When the new Gandalf (not the apparition of Saruman) first appears to Legolas, Gimli, and Aragorn, it is as a mysterious silent figure, who comes softly through the forest towards them and then stands looking at them for a long time without speaking:

Aragorn looked and beheld a bent figure moving slowly. It was not far away. It looked like an old beggar-man, walking wearily, leaning on a rough staff. His head was bowed, and he did not look towards them. In other lands they would have greeted him with kind words; but now they stood silent, each feeling a strange expectancy: something was approaching that held a hidden power – or menace.

[...]

At that moment the old man quickened his pace and came with surprising speed to the foot of the rock-wall. Then suddenly he looked up, while they stood motionless looking down. There was no sound.

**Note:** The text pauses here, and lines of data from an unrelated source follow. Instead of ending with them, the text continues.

DFT results

- 1T-hafnium disulphide, point defect F_i, growth conditions chosen to minimise the dopant's formation energy, F chemical potential -3.88 eV referenced to the element: r2SCAN+rVV10 with HSE06 band edges (remark: a lower state may be missing; not checked against measurements) defect formation energy at the valence band maximum (q = +1) 1.47 eV, defect formation energy at the valence band maximum (q = -1) 2.66 eV, E_form (E_F at midgap) 1.73 eV
- elementary step SiHN(CH3)2* + * → N(CH3)2* + SiH* on Si-terminated Mo5Si3(110): rev-vdW-DF2 breaking N-Si bond distance at the TS 2.54 angstrom, TS imaginary mode frequency with a frozen slab (absolute value) 172 cm-1, net Bader charge on the adsorbate in the activated complex -0.59 e, ZPE difference between transition state and initial state -0.05 eV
LiNi₃H₄ (lithium nickel hydride) [Pm3̄n, cubic] was studied in r2SCAN, where its theoretical band gap equals 0.00 eV.
the Gd-Pt-In compound GdPtIn₂ [Cmcm, orthorhombic] was studied in r2SCAN, where its volume equals 22.3 Å³/atom.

DFT results

With DFT-PBEsol, we obtain for the (121) facet of PaSn4 [I4/m] a work function of 3.94 eV.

Formula & Space group & Case & experiment & Theory & Result \\
\hline
cubic lanthanum aluminate & Pm-3m & +2% biaxial strain in the (111) plane & unstrained LaAlO3 (perovskite, Pm-3m): a = 3.79 Å (cubic perovskite cell); unstrained LaAlO3 (pseudocubic perovskite, R-3c): density 6.51 g/cm³ (single crystal, 298 K) & PBE & a 3.859 Å; mass per unit volume 6.183 g/cm^3; ⟨dNN⟩ 2.084 Å; shortest bond length from La to its first coordination sphere 2.703 Å; maximum first-shell bond length around lanthanum 2.755 Å; ε⊥ (normal to the (111) plane) -0.910 % \\
trigonal ScGe2SbTe5 & P3m1 & - & - & rev-vdW-DF2 & a 4.215 Å; length of lattice vector c 17.06 Å; mass per unit volume 6.010 g/cm^3; ⟨dNN⟩ 2.932 Å; shortest bond length from Te to its first coordination sphere 2.887 Å; maximum first-shell bond length around tellurium 3.260 Å \\
SnAsF & P3m1 & at 2 GPa & - & rev-vdW-DF2 & a 3.976 Å; length of lattice vector c 4.449 Å; mass per unit volume 5.798 g/cm^3; ⟨dNN⟩ 2.603 Å; average distance from the Sn site to its 6 nearest neighbors 2.605 Å \\
rhombohedral Na2TiMoO6 & R3 & +1.5% biaxial strain in the (0001) plane & - & PBEsol & a 5.476 Å; length of lattice vector c 13.29 Å; mass per unit volume 4.127 g/cm^3; ⟨dNN⟩ 1.953 Å; shortest bond length from Na to its first coordination sphere 2.466 Å; maximum first-shell bond length around sodium 2.556 Å \\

Simulation summary

Compound	Symmetry	Method	⟨ε_∞⟩	Directionally averaged long-wavelength refractive index	Extraordinary minus ordinary refractive index
BiLu2O6Sb	R3, #146	DFT (r2SCAN)	4.025	2.006	-0.053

When orthorhombic HfZr<sub>2</sub>SiO<sub>8</sub> [Cmmm] is calculated with DFT (PBE), the m<sub>e</sub>* is 0.78 m_0.
When monoclinic In<sub>2</sub>Sc<sub>5</sub>N<sub>7</sub> [C2/m] ((001)-plane biaxial strain: -2.25%) is calculated with DFT (PBEsol), the m<sub>e</sub>* is 0.37 m_0.
We ran r2SCAN meta-GGA on rhombohedral AlScO<sub>3</sub> [R-3c] (external pressure of 15 GPa) and found that its m<sub>e</sub>* is 2.22 m_0.
We ran GLLB-SC on W2Mo2Se3Te5 [P3m1] (+2% uniaxial strain along [0001], other dimensions held) and found that its m<sub>e</sub>* is 0.44 m_0.
When rhombohedral AlYO<sub>3</sub> [R32] (-1.2% uniaxial deformation along [1-100]) is calculated with DFT (PBEsol), the m<sub>e</sub>* is 0.49 m_0.
We ran GFN1-xTB (tight binding) on willemite-II Si3N4 [I-43d] (+2.25% shear strain between [001] and [110]) (remark: doubtful) and found that its m<sub>e</sub>* is 0.77 m_0. Experiment gives Si3N4 (amorphous) an electron mass of 0.5 m_e (film, approximate value).
We ran DFT (PBE) on tetragonal TiBaO<sub>3</sub> (-0.8% uniaxial deformation along [001]) and found that its m<sub>e</sub>* is 0.65 m_0. In experiments on TiBaO3 (P4mm), the electron mass is 6.5 m_e (n-type).
When tetragonal SrO<sub>2</sub> [I4/mmm] is calculated with optB88-vdW, the m<sub>e</sub>* is 1.04 m_0.
We ran DFT (PBEsol) on tetragonal ZrHf<sub>3</sub>O<sub>8</sub> [P-4m2] ((100) biaxial strain, ε<sub>∥</sub> = +1.6%, ε<sub>⊥</sub> = 0) and found that its m<sub>e</sub>* is 0.95 m_0.
When rhombohedral HfGeO<sub>4</sub> [R-3m] is calculated with AM05, the m<sub>e</sub>* is 0.38 m_0.
When hexagonal SnSiO<sub>4</sub> [P6<sub>3</sub>mc] is calculated with DFT (PBEsol), the m<sub>e</sub>* is 0.48 m_0.
When alpha-Cs<sub>3</sub>Sb<sub>2</sub>Cl<sub>9</sub> [P321] is calculated with BLYP, the m<sub>e</sub>* is 1.07 m_0.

PBEsol predicts that K8CoCuP4 [P2/m] has a largest spin moment on one atom of 1.707 μB and an energy of mixing from K4CuP2 and K4CoP2 in the R-3m structure of -4.941 meV/atom. PBEsol gives Na2AgTl3S6 [C2/m] a mean distance from Ag to its 6 nearest neighbours of 2.730 Å and a mean distance from Na to its 6 nearest neighbours of 2.849 Å.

Simulation summary

Calculations on orthorhombic GaY2As3 [Cmcm] (P = 6 GPa) with AM05 yield a near-Fermi-level density of states (DOS, window half-width ≈ 0.4 eV) of 0.203 states/eV per atom.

Simulation summary

At the HSE level, a random alloy of Bi2O1.875S1.125 [P21/c] (remark: The cell didn't keep the structure that is given, since its atoms moved up to 2.2 Å from their sites, so its values are those of a distorted form) shows a calculated band gap E_g of 2.40 eV.

At the HSE level, a disordered solid solution of Ge0.119Ti0.881O2 [P42/mnm, tetragonal] shows a calculated band gap E_g of 3.43 eV.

Even when he breaks the silence, he speaks with them as a stranger rather than an old friend:

Well met, I say again!’ said the old man, coming towards them. When he was a few feet away, he stood, stooping over his staff, with his head thrust forward, peering at them from under his hood. ‘And what may you be doing in these parts? An Elf, a Man, and a Dwarf, all clad in Elvish fashion. No doubt there is a tale worth hearing behind it all. Such things are not often seen here.’

‘You speak as one that knows Fangorn well,’ said Aragorn. ‘Is that so?’

‘Not well,’ said the old man: ‘that would be the study of many lives. But I come here now and again.’

‘Might we know your name, and then hear what it is that you have to say to us?’ said Aragorn. ‘The morning passes, and we have an errand that will not wait.’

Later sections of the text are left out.